Even in our digital age, some jobs remain almost as dirty and dangerous as ever. Mining is a prime example — with miners facing risks ranging from fire to falling rock and entrapment — but this industry is beginning to change.
From robotic drills to self-driving ore trucks, automation is bringing a new measure of safety to mines — and boosting the efficiency with which we obtain the precious minerals used to make the trappings of the modern world, from cars and buildings to our electronic devices.
Ultimately, we may see “fully automated ‘man-less’ mines that are completely operated by machines,” Dr. Bernhard Jung, a professor of computer science at Freiberg University of Mining and Technology in Germany, told NBC News MACH in an email. Automation means mines of the future could exist on the ocean floor and even in space. “Making use of robots may be our only chance to ever extract minerals in such areas,” Jung says.

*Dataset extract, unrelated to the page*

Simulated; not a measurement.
{"formula": "ZrPd8Ga2", "space_group": "C2/m", "property": "orbital make-up of the electronic states", "method": {"name": "r²SCAN, with Löwdin's projections of the states", "program": "our DFT code", "known_error": "In our tests on 61 crystals, our DFT code and VASP agreed within 0.05 eV on a centre and 1 point on a share nine times in ten, but another choice of orbitals often changes a share by 10 to 60% of itself, and typically moves a centre by 0.1 eV, or by 0.3 for an early metal's d and 0.7 for a metal's p."}, "notes": ["Our DFT code projects the states on free atoms' orbitals, made orthogonal by Löwdin's method, and our own script averages over energy, so counts and shares are approximate.", "A shell's centre is the mean energy of the middle 80% of its filled states, over all its element's atoms, and its marks are the means around their 10% and 90% points. Its count includes its share of the bonds, so a formally empty shell has one too.", "Energies are from the Fermi level, and states are counted down to −12 eV, or −17 for Zr 4d, Ga 4s and Ga 4p. A shell may have gaps between its marks, so its centre is a mean and needn't be a level. Weight in a distant band can pull a mark far out, and the centre too.", "Densities of states are of both spins, and are converged to about 5%, except beside narrow peaks and in dips. Those at the Fermi level are averaged over about 0.1 eV, so beside a steep edge they take in its tail.", "The rest of the states lies in shells that aren't named, such as most elements' outer s, or in no orbital, as between the atoms. Most metals' empty p shells aren't projected on, so their neighbours' counts and shares take in part of that weight."], "structure": {"cell": {"a": 13.866, "b": 4.091, "c": 6.423, "beta": 112.48}, "sites": [["Zr", "2a", 0, 0, 0], ["Pd", "4i", 0.1075, 0, 0.4673], ["Pd", "4i", 0.1789, 0, 0.9309], ["Pd", "4i", 0.3453, 0, 0.7783], ["Pd", "4i", 0.4619, 0, 0.2703], ["Ga", "4i", 0.2887, 0, 0.3388]], "relaxed_in": "r²SCAN", "starting_structure": "a calculated one from the Alexandria database"}, "values": {"filled_shells": {"Zr 4d": {"electrons_per_atom": 2.7, "centre_eV": -3.06, "lower_mark_eV": -5.0, "upper_mark_eV": -0.5}, "Pd 4d": {"electrons_per_atom": 9.3, "centre_eV": -2.98, "lower_mark_eV": -4.8, "upper_mark_eV": -1.2}, "Ga 4s": {"electrons_per_atom": 1.1, "centre_eV": -7.07, "lower_mark_eV": -8.8, "upper_mark_eV": -1.7}, "Ga 4p": {"electrons_per_atom": 2.1, "centre_eV": -3.79, "lower_mark_eV": -6.0, "upper_mark_eV": -0.7}}, "states_at_the_fermi_level_per_eV_per_atom": 0.45, "mean_states_per_eV_per_atom_in_ranges_from_the_fermi_level": {"−1.5 to 0 eV": 0.83, "−0.3 to 0 eV": 0.44, "0 to 0.3 eV": 0.48, "0 to 1.5 eV": 0.34}, "shares_at_the_fermi_level_percent": {"Pd 4d": 40, "Zr 4d": 17, "Ga 4p": 17, "Ga 4s": 5, "the rest": 21}, "states_at_the_fermi_level_per_eV_per_atom_of_its_element": {"Zr 4d": 0.86, "Pd 4d": 0.25, "Ga 4s": 0.12, "Ga 4p": 0.41}}, "ground_state": {"method": "r²SCAN", "program": "our DFT code", "energy_above_hull_meV_per_atom": 75, "magnetic_order": "none"}, "notes_on_the_results": {"notes": ["Within 1.5 eV of the Fermi level the density of states, per eV and atom and averaged over about 0.1 eV, is highest (1.59) at the lower end of that range. Within 1.5 eV of the Fermi level it is lowest (0.27) at +1.15 eV."]}, "run_times": {"this_property": ["Our DFT code, r²SCAN single point with density of states (11 atoms, 486 k-points, 3,179-point k-mesh for the density of states): 2.2 min on 16 vCPUs (Intel Xeon)."]}}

And just as aerial drones can be flown by pilots thousands of miles away, automated mining operations can be supervised from a distance. “You can operate these robots remotely from halfway across the world,” says Dr. Herman Herman, director of the National Robotics Engineering Center at Carnegie Mellon University in Pittsburgh. For example, he said, “That will allow people in the Midwest to work and operate mining equipment in Australia.”
Self-driving ore carriers
Mining automation is already appearing in the form of self-driving ore-carrying vehicles. These monstrous trucks, which use the same suite of technologies seen in other autonomous vehicles, stay on the job virtually 24/7 — with no need for driver breaks or shift changes.